TASK TO CARRY OUT: Of all the entries below, retype only the lines from the one with "compound, symmetry, theory, result, lab value" through the one with "local moment 0.37", exactly as they appear.

□ □ □

Computed values

compound, symmetry, theory, result, lab value
Co2CuAl3, P-3m1, DFT-r2SCAN, largest local moment 1.05 Bohr magnetons; saturation magnetisation μ_0M_s 0.00 T; magnitude of the spin polarisation of the Fermi-level density of states 0.0 %; min(E_non-FM) − EFM -2 meV per magnetic atom, -
Cs2CrCl4 (dicesium chromium tetrachloride), "Cmce, #64", DFT-r2SCAN, conduction-band-edge exchange splitting ΔEex 1.60 eV, -
Nb3B4, Immm, DFT-r2SCAN, average volume per atom 10.5 Å^3/atom, volume 10.97 Å³/atom (diffraction)
CsNiCl3-type cesium cadmium tribromide, -, r2SCAN+rVV10, Debye velocity vD 1.13 km/s; maximum sound velocity over all directions 2.82 km/s; lowest elastic wave velocity along any direction 0.58 km/s; longitudinal acoustic impedance of the polycrystalline aggregate 11.0 MRayl; minimum lattice thermal conductivity at room temperature (Cahill model) 0.24 W m-1 K-1, -
LaAg2O4, "I41/a, #88", DFT-r2SCAN, largest local moment 0.37 Bohr magnetons, -
Bi4Co3MnO12, "P1, #1", DFT-r2SCAN, average volume per atom 11.7 Å^3/atom, -
Rb2Sr4PbBi2, "I4/mmm, #139", DFT-r2SCAN, ΔEf -0.80 eV per atom, -
CsFeZnAs2, "Pmma, #51", DFT-r2SCAN, ρ 5.37 g cm⁻³; cohesive energy (E_coh) 2.94 eV per atom; N(EF) 0.239 per eV per atom, -
Cu2ZnO4, "I41/amd, #141", DFT-r2SCAN, net spin moment 0.00 μB/atom, -
Na3Co4S8, P-3m1, DFT-PBE, net spin moment 0.04 μB/atom, -
Yb2PI, "R-3m, #166", DFT-r2SCAN, bulk modulus B0 38 GPa, -
ε-FeO(OH), Pmn21, r2SCAN+rVV10, net spin moment 0.00 μB/atom, -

□ □ □

THE COMPLETED TASK:
compound, symmetry, theory, result, lab value
Co2CuAl3, P-3m1, DFT-r2SCAN, largest local moment 1.05 Bohr magnetons; saturation magnetisation μ_0M_s 0.00 T; magnitude of the spin polarisation of the Fermi-level density of states 0.0 %; min(E_non-FM) − EFM -2 meV per magnetic atom, -
Cs2CrCl4 (dicesium chromium tetrachloride), "Cmce, #64", DFT-r2SCAN, conduction-band-edge exchange splitting ΔEex 1.60 eV, -
Nb3B4, Immm, DFT-r2SCAN, average volume per atom 10.5 Å^3/atom, volume 10.97 Å³/atom (diffraction)
CsNiCl3-type cesium cadmium tribromide, -, r2SCAN+rVV10, Debye velocity vD 1.13 km/s; maximum sound velocity over all directions 2.82 km/s; lowest elastic wave velocity along any direction 0.58 km/s; longitudinal acoustic impedance of the polycrystalline aggregate 11.0 MRayl; minimum lattice thermal conductivity at room temperature (Cahill model) 0.24 W m-1 K-1, -
LaAg2O4, "I41/a, #88", DFT-r2SCAN, largest local moment 0.37 Bohr magnetons, -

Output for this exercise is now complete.